0
votes

I am working in a model for a competition, we were provided with 2 datasets:

Dataset A: Does contain the label, to be used to train/test the model. Dataset B: Does not contain the label, this data is to be used in a blind test, and based in the predictions a score is assigned.

I am ready with the model, however when using the function predict() with the Dataset B (for the blind test) one question came up, Do I have to apply the same pre-processing steps (remove duplicates, NAs, Scale Numeric Features) applied in the Dataset A? And what about the NAs? Looking in the Dataset B several NAs were included.

Thanks in advance for your help.

2
Yes, I think you should apply the same pre-processing steps. As for those NA values, if a given column have only a handful of NA, one quick fix would be to just replace them with the columns mean or median.Tim Biegeleisen

2 Answers

0
votes

I think I would have to apply the same pre-processing applied to data set A, duplicates, remove NA, Scale Numeric Features. For predictions could be affected.
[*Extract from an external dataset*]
{"compound": "Nb5Ir7", "space_group": "Pmm2", "method": "r²SCAN", "calculated band gap with spin-orbit coupling [eV]": 0.00}
{"compound": "TiCuGa2", "space_group": "P4/mmm", "method": "r²SCAN", "absorption of a small sphere in water (400 to 700 nm) [μm²/μm³]": 13, "absorption of a small sphere in water (700 to 1350 nm) [μm²/μm³]": 6.6}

Dame puntos amigo.

0
votes

When you use the predict function you will need to clean your data.You can use the completecases() function if you want to get rid of all your NAs. You shouldn't remove duplicates unless you have a record number or a unique key.

datasetb.2<-datasetb[completecases(datasetb), ]
predicted<-predict(datasetA.model, newdata = datasetb.2)
accuracy<-(actual==predicted)/nrow(datasetb.2)